Traveling to Iceland and Greenland? Here Are Things You’ll Wish You’d Packed. BONUS: What You Can Leave at Home

IMG_4291At the end of our trip to Greenland and Iceland, I polled our fellow travelers:  “now that you know what you know, what items do you regret not bringing (OR someone else would regret)?”  Of course, you already know to pack binoculars, backpack, underwear, etc.  This is an awesome insightful list of collective experiences.

This was an Overseas Adventure Travel group tour of 14 travelers around Iceland and Greenland.  A shout-out to fellow travelers Robin, Jill, Anne, Ruthie & Ron, Mike & Judy, Rose & Kam, Karen & Jerry, and Vern!  As well as our A+ guide, Hokam, and our A+ driver, Dori.IMG_3324

  • Real hiking boots. Tennies, even with tread, don’t cut it. You need ankle support and grip for uneven paths, lava fields, rocks, snow, ice, gravel. I purchased a used pair on eBay years ago.  Cheaper.  Already broken in.
  • Walking stick. We brought foldable ones; our group had a couple of slips and tumbles. No serious injuries but we were lucky.
  • Wine bottle opener.  Not in your carry-on or risk losing it to TSA. These are expensive countries; after a few days of paying bar prices, the wine lovers in our group found liquor stores.
  • Eye shades/sleep mask.  The sun never sets here in June. Some hotels have good blackout drapes, but many don’t.
  • Swimsuit. Hot springs, river rafting, community pools, hotel Jacuzzi — this is a must.IMG_5100
  • Extension cord. Larry and I set up a “technology center” in one spot of our hotel room. We don’t have to share chargers and this avoids leaving something left plugged behind a dresser.
  • Sun hat, sunglasses, sunscreen.  When the sun is out, it’s intense.
  • Rain hat, poncho or windbreaker with a hood. Dress every day for rain. IMG_3656
  • Mosquito face net. Fellow traveler, Robin pulls it off with style. Bug repellant is useless with these black flies and mosquitos. The day of the flies, Larry and I had no nets and freaked an entire hike. In our eyes, ears, mouths, noses – and our guide said “this is nothing!” thanks to wind. YIKES. Greenland, we had nets (thank you, Judy and Mike for the loan!)
  • Books, plural. IPad is great, add solitaire on there, too. This travel is at the mercy of weather; you can easily sit for hours, or get stuck overnight. Our flight from Reykjavik to Kusuluk had us circling Greenland’s tiny air strip for more than an hour waiting for “an opening” in the fog. It was THIS CLOSE to having to turn back. Suddenly, the pilot announces, “Please fasten your belts, we are landing!” and ZOOM. Fellow traveler, Kam, in the plane bathroom at the moment of the announcement FLEW to his seat.  Good times.
  • Refillable water bottle.  Iceland water is the best on the planet. Don’t buy water, just fill up from the tap.
  • Lined gloves. Gets pretty cold.
  • Wool socks. Two pair. River rafting and other activities soak your shoes. WOOL, not cotton. Wet wool keeps warm. Wet cotton is FREEZING. Trust me on this.

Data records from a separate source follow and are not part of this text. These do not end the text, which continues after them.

O 7.041 7.511 13.926
H 6.934 3.494 14.167
H 5.332 2.952 14.333
H 9.868 3.589 14.393
O 3.437 5.108 14.405
H 8.721 2.429 14.504
H 0.912 8.136 14.569
O 0.751 1.585 14.763
C 2.284 5.085 14.773
O 5.043 0.248 15.076
C 7.713 7.364 15.09
O 8.924 7.41 15.136
H 4.889 7.219 15.302
H 6.118 5.166 15.458
O 2.713 1.73 15.835
C 1.535 1.451 15.851
H 10.431 5.164 15.935
H 2.551 7.4 16.007
H 5.483 8.749 15.974
H 9.632 0.501 16.091
H 0.771 7.218 16.092
C 5.434 7.67 16.133
H 1.416 9.773 16.082
C 1.85 5.329 16.223
H 0.492 3.627 16.333
H 7.685 5.041 16.304
C 6.702 5.52 16.309
C 6.826 7.056 16.281
C 0.492 4.699 16.528
C 1.728 6.844 16.46
Ru 5.457 0.782 16.627
O 5.386 2.462 16.745
O 7.046 0.286 16.919
H 9.72 2.059 16.934
C 10.028 1.011 16.969
H 3.095 3.705 16.977
H 3.884 5.279 16.958
H 4.864 7.5 17.048
C 1.764 10.217 17.015
C 0.817 0.863 17.058
C 2.94 4.77 17.14
H 2.84 10.065 17.11
H 6.181 5.215 17.219
H 1.749 7.035 17.536
H 7.648 8.635 17.535
H 10.981 4.849 17.584
C 7.517 7.55 17.552
H 8.502 7.096 17.66
O 4.465 0.067 17.791
H 1.263 9.713 17.845
H 9.572 0.562 17.853
H 2.65 4.93 18.182
C 1.355 1.487 18.345
H 2.44 1.407 18.396
H 1.081 2.54 18.422
H 6.91 7.289 18.421
H 0.928 0.962 19.202

A slab (C15H49N43O10RuSi31), relaxed in r2SCAN+rVV10 with the first 39 atoms held:
149
Lattice="10.7284 0 0 0.5929 10.8538 0 0 0 25" pbc="T T F"
H 2.188 4.547 6
H 5.754 2.33 6.18
H 10.494 4.261 6.169
H 3.997 7.335 6.398
H 6.981 8.052 6.418
H 3.483 2.948 6.589
H 6.258 10.457 6.727
H 5.228 4.859 6.786
Si 1.007 4.577 6.898
H 1.956 8.568 7.009
H 10.335 1.802 7.179
N 3.734 6.919 7.282
Si 5.192 1.868 7.478
N 3.711 2.662 7.536
N 8.811 6.255 7.483
H 2.967 10.382 7.474
N 5.474 0.144 7.553
H 8.732 0.884 7.606
H 11.187 8.916 7.608
N 0.959 6.191 7.706
Si 7.428 7.49 7.714
N 8.138 0.096 7.828
Si 4.791 5.75 7.882
Si 2.231 7.385 7.867
N 10.335 8.554 8.019
N 1.193 3.546 8.275
Si 10.277 6.88 8.401
N 3.258 10.443 8.433
Si 10.619 2.415 8.501
N 6.178 6.616 8.522
Si 6.697 0.455 8.707
N 6.376 2.136 8.839
Si 2.889 3.427 8.774
Si 9.291 9.658 8.783
Si 8.696 4.95 8.914
N 7.897 8.588 8.904
N 9.094 3.269 8.985
N 3.942 4.813 9.137
N 2.371 7.853 9.543
Si 2.269 0.798 9.614
N 0.547 1.139 9.552
Si 3.483 9.26 9.634
Si 7.5 3.026 9.842
N 9.803 5.959 9.783
N 7.269 4.737 9.881
N 3.077 2.267 10.002
N 4.982 8.639 10.027
Si 6.643 8.917 10.038
Si 6.42 6.192 10.216
N 7.098 10.532 10.341
N 9.64 10.543 10.306
Si 3.921 5.093 10.828
N 3.441 10.563 10.806
Si 10.527 0.269 10.882
Si 1.958 7.073 11.111
N 7.037 7.583 11.085
N 5.006 6.287 11.235
N 2.299 5.346 11.303
Si 10.034 5.748 11.444
N 7.802 2.46 11.462
Si 8.421 10.358 11.504
Si 3.668 2.451 11.623
N 4.647 3.794 11.601
Si 4.701 7.935 11.637
N 0.967 9.679 11.576
N 11.099 7.061 11.749
N 10.524 4.116 11.824
N 3.033 7.994 12.144
N 4.751 1.267 12.223
N 10.504 1.359 12.255
Si 9.436 2.764 12.288
N 8.949 8.871 12.332
Si 4.397 10.703 12.265
Si 1.442 4.237 12.351
Si 10.628 8.588 12.412
H 5.028 4.066 12.502
N 8.691 5.997 12.471
Si 7.945 7.505 12.494
Si 6.454 1.784 12.564
N 2.222 2.704 12.584
N 5.285 9.263 12.615
Si 2.133 9.363 12.82
N 7.403 0.402 12.9
Si 1.292 1.373 13.191
H 8.643 5.374 13.27
N 2.944 10.822 13.293
H 5.502 9.119 13.594
H 7.87 10.685 13.725
N 0.847 8.834 13.845
N 6.218 2.857 13.858
N 9.062 3.188 13.926
O 1.261 4.857 13.927
O 7.04 7.512 13.927
H 6.94 3.488 14.17
H 5.335 2.951 14.336
H 9.868 3.59 14.392
O 3.435 5.101 14.412
H 8.73 2.422 14.504
H 0.913 8.136 14.568
O 0.75 1.583 14.763
C 2.28 5.081 14.776
O 5.048 0.247 15.078
C 7.711 7.366 15.091
O 8.921 7.414 15.14
H 4.887 7.217 15.3
H 6.122 5.165 15.457
O 2.712 1.728 15.834
C 1.534 1.448 15.85
H 10.425 5.17 15.926
H 2.551 7.394 16.008
H 5.476 8.749 15.973
H 9.636 0.486 16.086
H 0.77 7.218 16.087
C 5.43 7.67 16.131
H 1.421 9.764 16.092
C 1.842 5.326 16.224
H 0.476 3.63 16.329
H 7.685 5.046 16.311
C 6.701 5.522 16.311
C 6.823 7.058 16.282
C 0.48 4.702 16.523
C 1.725 6.842 16.459
Ru 5.456 0.789 16.628
O 5.385 2.469 16.741
O 7.044 0.293 16.929
H 9.712 2.043 16.932
C 10.027 0.997 16.966
H 3.079 3.699 16.985
H 3.873 5.27 16.968
H 4.858 7.498 17.046
C 1.772 10.215 17.021
C 0.817 0.859 17.057
C 2.926 4.765 17.147
H 2.85 10.07 17.109
H 6.176 5.217 17.218
H 1.742 7.035 17.535
H 7.642 8.637 17.536
H 10.963 4.855 17.578
C 7.51 7.553 17.553
H 8.494 7.097 17.665
O 4.46 0.077 17.791
H 9.573 0.543 17.848
H 1.281 9.714 17.858
H 2.633 4.927 18.187
C 1.349 1.491 18.343
H 2.434 1.41 18.399
H 1.076 2.545 18.411
H 6.901 7.293 18.421
H 0.918 0.972 19.201

A slab (C15H49N43O6Si31), relaxed in r2SCAN+rVV10 with the first 39 atoms held:
144
Lattice="10.7284 0 0 0.5929 10.8538 0 0 0 27.5" pbc="T T F"
H 2.188 4.547 6
H 5.754 2.33 6.18
H 10.494 4.261 6.169
H 3.997 7.335 6.398
H 6.981 8.052 6.417
H 3.483 2.948 6.589
H 6.258 10.457 6.727
H 5.228 4.859 6.786
Si 1.007 4.577 6.898
H 1.956 8.568 7.009
H 10.335 1.802 7.178
N 3.734 6.919 7.282
Si 5.192 1.868 7.478
N 3.711 2.662 7.536
N 8.811 6.255 7.483
H 2.967 10.382 7.474
N 5.474 0.144 7.553
H 8.732 0.884 7.605
H 11.187 8.916 7.608
N 0.959 6.191 7.706
Si 7.428 7.49 7.714
N 8.138 0.096 7.828
Si 4.791 5.75 7.882
Si 2.231 7.385 7.867
N 10.335 8.554 8.019
N 1.193 3.546 8.275
Si 10.277 6.88 8.401
N 3.258 10.443 8.433
Si 10.619 2.415 8.501
N 6.178 6.616 8.522
Si 6.697 0.455 8.707
N 6.376 2.136 8.839
Si 2.889 3.427 8.774
Si 9.291 9.658 8.783
Si 8.696 4.95 8.914
N 7.897 8.588 8.904
N 9.094 3.269 8.985
N 3.942 4.813 9.137
N 2.371 7.853 9.543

  • Snow pants vs. long johns. We brought both, and ended up wearing the snow pants our 4 days in Greenland, plus a few icy Iceland days. I bought them used on eBay a few years ago for an Antarctica trip. Cheaper. They are toasty.
  • Wool shirts for layering. Merino wool is thin, lightweight, warm. As a California native, this isn’t obvious to me.
  • A second camera battery. Some evenings you THINK you don’t need to juice up, and should’ve. Jill learned the hard way.
  • Maybe a second CAMERA. Ron and Ruthie’s story from another trip: Nepal, tents, freezing, porta potty in another location, pitch dark night, needed to go, camera dropped… IN THERE. You’ve heard other horror stories… jammed camera. Wet camera. Dropped camera. This trip had boat rides, glacier treks, cliffs; surprising all our cameras survived.


BONUS:  What You Can Leave at Home

  • Umbrella. Too windy.
  • Dress-up clothes. Unless you’re attending a wedding.  It appeared that adventure gear is worn by practically everyone.
  • Too much cash.  Cards get you just about everything except in the remotest villages.
  • Good jewelry. Judy lost a sentimental earring during river rafting. I wear a $35 gold wedding band, and mis-matched loop earrings.
  • Expensive sunglasses. Bring cheap ones; if you’re like me, you’ll drop them often.
  • Flashlight. We brought headband flashlights for this adventure. DUH…  the sun is ALWAYS UP in June.